46 thoughts on “The Narcissistic Truths – No. 7

  1. Geminimom says:

    Posted on my Instagram. HG Tudor ♠️

    1. HG Tudor says:

      Thank you.

  2. SVR says:

    I love this picture. It speaks volumes. HG are you putting these pictures toget her or do you have someone helping you?

    1. HG Tudor says:

      I state the brief which is very precise and I have someone source the pictures for me. I have final approval. Naturally.

  3. sues423 says:

    “FLATTERY IN COURTSHIP IS THE HIGHEST INSOLENCE, FOR WHILST IT PRETENDS TO BESTOW ON YOU MORE THAT YOU DESERVE, IT IS WATCHING AN OPPORTUNITY TO TAKE FROM YOU WHAT YOU REALLY HAVE.”
    Sarah Fielding

    Intense picture!

  4. My, what an evocative image!

    It certainly helps that you are so wonderfully adept with words, HG. Such devices are weapons in your abstemious hand.
    This quote reminds me of you, HG and your greatness. You have created much good here with your words.

    “Beneath the rule of men entirely great, the pen is mightier than the sword. ”
    Edward G. Bulwer-Lytton

    1. HG Tudor says:

      Thank you.

    2. Ms brown says:

      I have always said, “Words are the Most Powerful Weapons”…. Their impact can be positively divine or devastating and can never be revoked…

  5. KT says:

    So HG it is then safe to not believe ANYTHING the narc says?

    1. HG Tudor says:

      You can here, but out there, you would do well to be cautious and sceptical.

  6. K says:

    I am coming out of the closet: I am a Covert Cerebral Empath.

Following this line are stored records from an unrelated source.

First-principles data

crystal, space group, method, electron MFP at 300 K [nm]
PtTe, "R-3m, no. 166", "phonons alone in PBEsol, at 300 K", 5.7
CoLuC2, "P4/nmm, no. 129", "phonons alone in PBEsol, at 300 K", 16.1
CaMgGa3, I-4m2, "phonons alone in PBEsol, at 300 K", 13.2
ZnLi2Si, "P63/mmc, no. 194", "phonons alone in PBEsol, at 300 K", 22.2
InCu3Pd4, "Im-3m, no. 229", "phonons alone in PBEsol, at 300 K", 47.9
Pt2Li3, "R-3m, no. 166", "phonons alone in r2SCAN, at 300 K", 22.9
LiScB2C2, P-6m2, "phonons alone in PBEsol, at 300 K", 16.8
CsCl-type PdLi, -, "phonons alone in r2SCAN, at 300 K", 41.7
Li2MgAl, F-43m, "phonons alone in PBEsol, at 300 K", 16.1
SnRh2Mg, "Fm-3m, no. 225", "phonons alone in PBEsol, at 300 K", 31.3
InCdPt, "P4/nmm, no. 129", "phonons alone in PBEsol, at 300 K", 17.5
Zn2AlSiP4, I-42m, "phonons alone in PBEsol, at 300 K", 5.8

DFT results

According to r2SCAN, CrMnGaC (R3m) has a C-site Vzz of 0.70 ×10²¹ V/m² and a carbon electric field gradient (EFG) asymmetry parameter of 0.00.

According to r2SCAN, SrAgAl (P2_1/c, #14) has a Sr-site Vzz of 2.25 ×10²¹ V/m², a strontium electric field gradient (EFG) asymmetry parameter of 0.88, a magnitude of the Sr quadrupole coupling constant of 16.6 MHz, a highest ν_NQR(Sr) of 2.59 MHz, an Ag-site Vzz of 13.8 ×10²¹ V/m² and a silver electric field gradient (EFG) asymmetry parameter of 0.17.

At the r2SCAN+U level, laihunite (Fe3Si2O8) shows an elastic stiffness C46 of -9.0 GPa.

At the r2SCAN+rVV10 shifted to the HSE06 gap level, TlCeGeS4 (P-1) shows a n∞ of 2.27, a high-frequency relative permittivity of 5.14, an index of refraction at 589 nm of 2.34, a birefringence in the long-wavelength limit of 0.065, an optical birefringence at 589 nm of 0.066 and an Abbe number Vd of 23.

According to r2SCAN, Ti4CuC2 (Cmcm, #63) has a plasma frequency ωp of 2.75 eV, a root-mean-square Fermi velocity of 2.64 ×10⁵ m/s, an interconnect figure of merit ρλ of 18.5 ×10⁻¹⁶ Ω m², a ħω_p,min of 1.90 eV, a Drude plasma energy (maximum over directions) of 3.82 eV and a resistivity × MFP along the best axis of 9.96 ×10⁻¹⁶ Ω m².

At the r2SCAN level, MgAg4 (I4/m, #87) shows an average QTAIM charge of Mg of 1.57 e and an average QTAIM charge of Ag of -0.39 e.

At the r2SCAN+rVV10 level, AgPS3 (P4_2/mnm, #136) shows a m*_DOS (electrons) of 3.4 m₀, an electron effective density of states (Nc) at 300 K of 1.5e+20 cm^-3, an energy separation between the two lowest conduction bands of 0.00 eV, a hole eff. mass of 2.4 m₀, a valence-band density-of-states effective mass of 5.1 m₀ and an effective density of states for holes at T = 300 K of 2.9e+20 cm^-3.

According to r2SCAN, AgHfTeO6 (C2/c, #15) has an incompressibility of 82 GPa.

Computed values

## amorphous Al2O3 with 7.2 OH per nm², reaction C10H23OSi* + H* → C10H24OSi at a full inhibitor layer of (dimethylamino)dimethyl(octyl)silane (bound by SiMe2(nOct)(NMe2) + H* → SiC10H23* + C2H7N; 2.7 per nm²), 1.11 nm² cell
transition-state theory on rev-vdW-DF2//r2SCAN+rVV10 results
remark: r2SCAN+rVV10 missed its lab check on layers' densities and losses; crowded by its periodic images; one patch of a glass that a learned potential made; the slab has a lower form
kB T² d ln k_fwd/dT at 250 °C: 0.22 eV
common logarithm of the forward-reaction rate coefficient in s⁻¹ at 250 °C: 10.9
log kb (base 10, backward reaction, s⁻¹) at 250 °C: 12.2

## amorphous HfO2 with 6.7 OH/nm², reaction C4H4N* + H* → pyrrole at a full inhibitor layer of pyrrole (bound by pyrrole + OH* → C4H4N* + H2O; 3.3 per nm²), 1.19 nm² of surface per supercell
transition-state theory on HSE06-D3(BJ)//r2SCAN+rVV10 results
remark: r2SCAN+rVV10 missed its lab check on layers' densities and losses; one patch of a glass that a learned potential made
kB T² d ln k_fwd/dT at 250 °C: 0.49 eV
common logarithm of the forward-reaction rate coefficient in s⁻¹ at 250 °C: 8.2
log kb (base 10, backward reaction, s⁻¹) at 250 °C: 11.3
Ea for desorption of the gaseous product (Arrhenius, 250 °C): 0.66 eV
250 °C desorption rate constant of the gaseous product, as log10(k/s⁻¹): 10.4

{"compound": "cubic BAs", "space_group": "F-43m", "method": "HSEsol", "ΔHf [eV/atom]": -0.13}
{"compound": "CoAsS", "space_group": "Pca21", "system": "(010) surface, no spin", "method": "r²SCAN", "ionization energy [eV]": 5.55}
{"compound": "Au₅Mg₂", "space_group": "C2/c", "method": "r²SCAN", "mass density [g cm⁻³]": 14.06, "energy relative to the most stable decomposition products [meV/atom]": 34, "energy of cohesion [eV/atom]": 3.34, "DOS at EF [per eV per atom]": 0.26}
{"compound": "Pd₃Ca₂Li", "space_group": "R3̄m", "system": "(202̄5) facet", "method": "r²SCAN", "surface energy γ [J m-2]": 0.95}
{"compound": "Ga₂Sr₃O₆", "space_group": "R3", "method": "HSEsol", "calculated minimum direct band gap [eV]": 4.56, "calculated SOC-corrected band gap [eV]": 4.56, "mass density [g cm⁻³]": 4.74, "energy relative to the most stable decomposition products [meV/atom]": 33}
{"compound": "PdNiSi", "space_group": "P6̄2m", "system": "(112̄1) facet", "method": "r²SCAN", "adsorption energy E_ads of H at the r2SCAN level [eV]": -0.74, "adsorption energy E_ads of S at the r2SCAN level [eV]": -1.72, "E_ads(H) − E_ads(S) (r2SCAN) [eV]": 0.98}
{"compound": "VTi₂O₄", "space_group": "C2/m", "system": "Vac_{V}×, V-rich", "method": "r2SCAN+U", "defect formation enthalpy ΔHf [eV]": -1.52}
{"compound": "ZnCd₂Te₃", "space_group": "Cc", "method": "r2SCAN+rVV10", "remark": "no self-trapped carrier was found", "self-trapping energy EST of a hole [eV]": 0.00}
{"compound": "HfMoTc2", "space_group": "Fm-3m", "method": "r²SCAN", "magnetization M [μB per atom]": 0.00}
{"compound": "CaPt5As", "space_group": "P4/mmm", "method": "r²SCAN", "ΔHf [eV/atom]": -0.55}
{"compound": "GaFeU", "space_group": "P6̄2m", "system": "NM calculation", "method": "r²SCAN", "average volume per atom [Å^3/atom]": 15.9}
{"compound": "Ir₃₁W", "space_group": "Pm3̄m", "system": "NM calculation", "method": "r²SCAN", "average volume per atom [Å^3/atom]": 14.2}
{"compound": "Cd₃Li₂Cl₈", "space_group": "C2/m", "method": "r2SCAN+U, scaled to measurement", "Mn²⁺ luminescence energy from r2SCAN+U [eV]": 1.97}
{"compound": "CuGeAs2", "space_group": "I-42d", "system": "(101) surface", "method": "r²SCAN", "surface energy γ [J m-2]": 0.73}
{"compound": "Al₄Ru₃Li", "space_group": "P4/mmm", "system": "NM calculation", "method": "r²SCAN", "ΔHf [eV/atom]": -0.67}
{"compound": "Ga₈As₇N", "space_group": "F4̄3m", "method": "r2SCAN+rVV10", "elongation of the equilibrium crystal shape": 1, "flatness of the equilibrium crystal shape": 1, "average surface energy γ_avg of the Wulff particle [J m-2]": 0.74, "formation energy ΔEf for a 5 nm crystallite [eV/atom]": -0.215, "equilibrium morphology sphericity": 0.92}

    This is what I have learned on the dark side so far:

    1. I have a superiority complex, it manifests only when I am dealing with bullies or idiots. So often.
    2. I mirror.
    3 I have empath rage. Again, this only manifests when dealing with bullies or idiots. It is almost uncontrollable and empathy is switched off just as fast as the rage switches on.
    4. False self: I can’t find it yet.
    5. True self: It is titanic in size and I started to build it when I was about 4 or 5 years old.
    6. I have a void. It is filled with a silent desperation to be loved.
    7. I gather fuel from primary, secondary and tertiary sources. I prefer positive but I collect negative fuel too. When I had an IPPS (my ex) I got both negative and positive fuel.
    8. I have a slightly sadistic side. Nobody appreciated my dead baby jokes.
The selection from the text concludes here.